And that's the problem with a lot of sci-fi. Aliens aren't very alien. The Federation of Planets in Star Trek also represents hundreds of alien worlds, but who do we mostly see crewing their ships? Humans. Now, I know that a lot of that is a budget issue, but even the movies have been cheap in this regard. I can give the Original Series a pass, in that back then, maybe the Federation was smaller and other worlds were slow in integrating their navies into Starfleet. But by TNG era it should have been much better, and hell, I would expect anything produced post-Dominion War to be fully integrated given the beating many planets took and how many casualties the Federation sustained. People get a lot less picky in situations like that.

(The humans should also be more racially-diverse by that point too, but that's for another post.)

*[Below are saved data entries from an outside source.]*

* RaMgPH [No. 156]: HSE06 cell volume per atom 23 Å³/atom
* Sr2ScBiO6 (11-20) surface [No. 148], 8.7 Å thick layer: HSE06 average nearest-neighbor distance 2.096 Å, geometric slab thickness excluding atomic radii 7.960 Å, shortest nearest-neighbor distance 1.883 Å
* Ca2RhIr3Sn4 [No. 21]: r2SCAN DOS within ~0.4 eV of EF 0.471 states/eV per atom
* K2LiBP2 [C2/m]: r2SCAN Voigt–Reuss–Hill shear modulus 12.58 GPa, E_VRH 32.14 GPa, Poisson's ratio (Hill) 0.278, longitudinal sound velocity vl (polycrystalline) 4.791 km s⁻¹, transverse wave speed cT in a polycrystalline solid 2.658 km s⁻¹, θD from elastic constants 303.3 K
* La2FeZnC [P4/mmm], Ga substituting for Zn, 16.7% Ga: r2SCAN (remark: doubtful: the cells may be in different spin or electronic states, so their differences needn't come from the stated change) average distance from the dopant site to its 8 nearest neighbors 3.249 Å
* InAu2Sb [Pmma]: r2SCAN computed band-gap energy 0.0 eV
* KNi2Sb2P2 (100) surface [No. 71], 6.3 Å thick layer: PBEsol DOS within ~0.2 eV of EF 0.585 states/eV per atom
* LaScCu4 [No. 191], neutral Sc-on-La antisite, 24 atoms per supercell: r2SCAN average outward relaxation of the first-neighbor shell around the defect -0.065 Å, largest host-atom relaxation distance 0.110 Å
* Ta7NbN8 [No. 5], O atom occupying a N lattice site (site 4 of 4), 1 of 24 replaced: r²SCAN+D3(BJ) substitution energy E_sub -0.6 eV
* VNiSi (010) surface [No. 62], 7.0 Å thick layer: PBEsol DOS within ~0.2 eV of EF 0.818 states/eV per atom, near-EF spin polarization 20.71 %, largest local magnetic moment (spin contribution) 1.311 μ_B
* Sc4AgAuHgAl [No. 12]: PBEsol computed band-gap energy 0.0 eV
* Na2LiRh3S6 [No. 148]: HSE12s longitudinal sound velocity vl (polycrystalline) 5.436 km s⁻¹, transverse wave speed cT in a polycrystalline solid 3.039 km s⁻¹, θD from elastic constants 391.6 K
* Ti2InN, thin film exposing the (11-20) face, approximately 9 Å thick, indexed in the ordered unit cell, with Ga on the outermost In sites: r2SCAN electron work function 3.5 eV
* BaSbO3 [R-3]: SevenNet-0 (machine-learned potential) cell volume per atom 16 Å³/atom
* AlAsSe3 [No. 12]: r²SCAN+D3(BJ) computed largest gap near EF 1.060 eV, computed HOMO-LUMO energy gap ΔEHL 1.060 eV
* TaNb4CN4 [No. 107], neutral vacancy on the N sublattice (site 3 of 4), 50 atoms per supercell: r2SCAN average outward relaxation of the first-neighbor shell around the defect -0.153 Å, largest host-atom relaxation distance 0.390 Å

{"formula": "Ruddlesden-Popper Ba₂SnO₄", "case": "-3% biaxial strain parallel to (110)", "xc": "PBEsol", "mean atomic volume [A^3/atom]": 15.6, "lab value": "unstrained Ba2SnO4 (I4/mmm): volume = 16.17 Å³/atom (diffraction)"}
{"formula": "1:2 ordered perovskite Ba₃MgNb₂O₉", "xc": "BLYP", "mean atomic volume [A^3/atom]": 14.6, "lab value": "volume = 13.65 Å³/atom (diffraction)"}
{"formula": "LiFeP₂O₇", "sg": "P2₁, monoclinic", "case": "uniaxial strain ε = -2% along [001]", "xc": "PBE", "remark": "not the ground state", "mean atomic volume [A^3/atom]": 12.2, "lab value": "unstrained LiFeP2O7 (P21): volume = 11.60 Å³/atom (diffraction)"}
{"formula": "cubic KMnF₃", "xc": "MACE-MPA-0 (machine-learned potential)", "mean atomic volume [A^3/atom]": 15.6, "lab value": "volume = 14.65 Å³/atom (293 K, diffraction)"}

Simulation summary

- CrB-type BNi: r²SCAN bulk modulus 278 GPa
- GeMnV2 (space group Ama2, no. 40): r²SCAN bulk modulus 138 GPa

Computed values

When CeAu₂Sn in Fm3̄m is calculated with DFT-r2SCAN, the max. atomic moment is 0.92 Bohr magnetons, the μ_0M_s is 0.00 T, the magnitude of the spin polarization at the Fermi level is 0.0 % and the energy of the lowest non-ferromagnetic order relative to the ferromagnetic state is -12 meV per magnetic atom.
We ran r2SCAN+U on Fe₃O₂F₅ in Cc and found that its max. atomic moment is 3.99 Bohr magnetons, its μ_0M_s is 0.00 T and its energy of the lowest non-ferromagnetic order relative to the ferromagnetic state is -180 meV per magnetic atom.
We ran DFT-r2SCAN on Tl₃Bi₂Mn₂F₁₃ in P1 (remark: the magnetic order is undecided) and found that its max. atomic moment is 4.20 Bohr magnetons, its μ_0M_s is 0.00 T and its energy of the lowest non-ferromagnetic order relative to the ferromagnetic state is 0.0 meV per magnetic atom.
When Ni3Pd2Cl10 in C2/m is calculated with r2SCAN+U, the max. atomic moment is 1.67 Bohr magnetons, the μ_0M_s is 0.00 T and the energy of the lowest non-ferromagnetic order relative to the ferromagnetic state is -2 meV per magnetic atom.
We ran DFT-PBE on Sr₂CrOsO₆ in I4/m and found that its max. atomic moment is 2.00 Bohr magnetons and its μ_0M_s is 0.00 T. Experiment gives Sr2CrOsO6 (R-3) an ordered moment of 2.03 μB (for Cr, give or take 0.3, at 2 K, by neutron diffraction, on a powder). Experiment gives Sr2CrOsO6 (R-3) a saturation moment per atom of 0.022 μB (polycrystal, 4.5 K, vibrating-sample magnetometry up to 35 T).
When GdPt5 in F-43m is calculated with DFT-PBE, the max. atomic moment is 6.95 Bohr magnetons, the μ_0M_s is 0.00 T, the magnitude of the spin polarization at the Fermi level is 0.0 % and the energy of the lowest non-ferromagnetic order relative to the ferromagnetic state is 0.0 meV per magnetic atom.
When NaSc2VSe4 in P2/m is calculated with r2SCAN+rVV10, the max. atomic moment is 2.47 Bohr magnetons, the μ_0M_s is 0.14 T, the magnitude of the spin polarization at the Fermi level is 69 % and the energy of the lowest non-ferromagnetic order relative to the ferromagnetic state is 48 meV per magnetic atom.
We ran DFT-r2SCAN on WFe₄NiAl₄ in P4/nmm (remark: the magnetic order is undecided) and found that its max. atomic moment is 0.32 Bohr magnetons, its μ_0M_s is 0.00 T, its magnitude of the spin polarization at the Fermi level is 0.0 % and its energy of the lowest non-ferromagnetic order relative to the ferromagnetic state is -0.2 meV per magnetic atom.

rev-vdW-DF2 gives Ta(HN(CH3)2)(N(CH3)2)3N adsorbed on N-terminated ε-TaN(10-11) a shortest Ta–N bond length between adsorbate and surface of 2.17 angstrom, a minimum Ta-Ta bond length between adsorbate and surface of 3.00 angstrom, a shortest N–Ta bond length between adsorbate and surface of 2.04 angstrom, a longest intra-adsorbate Ta-N bond length of 2.41 angstrom and a longest intra-adsorbate C-N bond length of 1.48 angstrom.
r²SCAN predicts that a Sb-on-Ga substitution (Sb_Ga) in InGaZnO4 (#10) (with its cations ordered, in its lowest form at each charge) (remark: not checked against measurements) has a lowest principal value of the elastic dipole tensor for q = +2, EF = E_VBM (positive = expansive) of 8.0 eV, a P2 (principal elastic dipole components ordered P1 ≤ P2 ≤ P3, positive = expansive), q = +2, EF = E_VBM of 11.6 eV and a largest principal value of the elastic dipole tensor in charge state +2 with the Fermi level at the VBM (positive for lattice expansion) of 19.4 eV.
RPBE//rev-vdW-DF2 predicts that the reaction Ni(CH2CHCH2)Cp(g) + 4 SiH3Cl(g) → NiSi2(s) + CpH(g) + CH3CHCH2(g) + 2 SiCl2(g) + 5 H2(g) (remark: this method missed its lab check, putting depositions too far uphill) has a ΔE_elec of reaction of 0.51 eV, a reaction free energy at 200 °C with each gas at 1 bar of -1.97 eV, a reaction free energy at 300 °C with each gas at 1 bar of -2.45 eV and a reaction free energy at 400 °C with each gas at 1 bar of -2.94 eV.
HSE06 gives O vacancy with added N near the amorphous SiO2/amorphous InGaZnO4 interface (2.2 Å into the amorphous InGaZnO4 from interface 1) (remark: one site in one model; a lower structure may be missing; a nearby site is lower; a lower state of another sort isn't counted; includes a wider rearrangement of the stack; an unsure charge correction; not checked against measurements) a dissociation energy for release of a free N atom, EF = E_VBM of a-InGaZnO4 of 5.69 eV and a binding energy of N relative to a free N atom (positive if bound), Fermi level at midgap of amorphous InGaZnO4 of 3.06 eV.
HSE06 predicts that a F–F defect pair (F_i–F_i) in 4H-SiC (4H polytype, charge -1, spin 1/2, about Cs symmetry, nucleus: Si with 4 C at 1.89 Å, 3.04 Å from the atom with the most spin) (remark: this charge is never the stable one) has a Voronoi spin population of the atom of 0.002 electrons and a local s-channel spin population (PAW-sphere projection) of 0.001 electrons.
r²SCAN predicts that an O atom (bonded to 1 Ga and 3 Zn at 1.86 to 2.03 Å) in a-In–Ga–Zn–O with cation ratio In:Ga:Zn = 1:3:6 (defect-free, quenched sample 2) (remark: such values missed their lab check; a learned potential made the glass) has a ¹⁷O quadrupolar coupling constant C_Q of -1.66 MHz and an EFG asymmetry parameter η of 0.78.
HSE06 predicts that Zn on B's site in BN (F-43m) (charge +1, 2 unpaired electrons) (remark: rough, as its spin state depends on the k-points) has a minimum zinc–nitrogen separation r_min of 1.78 angstrom, a Zn–N stretching force constant for the nearest N atom of 22.5 eV/Å², a d(Zn–N) for the 2nd–4th nearest N atoms of 1.83 angstrom and a Zn–N stretching force constant for the 2nd to 4th nearest N atoms of 14.3 eV/Å².
HSE06 (relaxed in HSE06) predicts that the N_O defect in a-In-Zn-O (In/Zn = 5/1) (at an O site originally bonded to Zn at 1.97 Å, Zn at 2.01 Å, In at 2.16 Å, In at 2.18 Å) (remark: a learned potential made the glass; not checked against measurements, and a related check on crystals missed; the RPA puts such levels lower in energy; one site in one model) has an Ec − ε(1-/1+) of 0.34 eV.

But it's not just the staffing. It's the way characters talk. Everything is a reference to long-ago Earth culture, even if the speaker is not human. And the humans never absorbed any alien habits in 300 years of space travel? (Well, except on DS9 where everyone drank raktajino.) It's always "just like Romeo and Juliet" Or even worse, "your Romeo and Juliet" when an alien is speaking to a human. It's like, "Here, you're too dumb to understand anything outside your sphere, but I am intimately familiar with human culture." Peter David is especially bad at all these things, as not only are his human characters throwing around inappropriate pop culture references, but his aliens will use human expressions prefaced by "as they say on your world" in a very weak attempt to lampshade it.

This is why I appreciated Andromeda so much: it was about the Federation, but humans were not in charge. The empress or whoever was in charge of the Commonwealth, I think they said she was a centaur-like being. Of course, I have no idea if they ever followed up on this (any time they seemed to recruit someone to their cause it was always a human group). But the thought was nice.

I know that the creators are only trying to make their work easier for us to relate to, but here's the thing: they don't have to. It's science fiction. It's supposed to show us new worlds that we may not entirely understand. It's about going beyond what we know to show us something different. Look at District 9: the aliens are incredibly, horribly alien and we never really understand them, but that doesn't stop us from feeling bad for them and understanding the story as presented to us. I've heard people call these gaps in our knowledge "plot holes" but maybe they're just used to have everything spoon-fed to them, like a human baby.

(Yesterday I found this on Cracked.com: 6 Sci-Fi Movie Conventions (That Need to Die). #5 and #3 are my sentiments exactly.)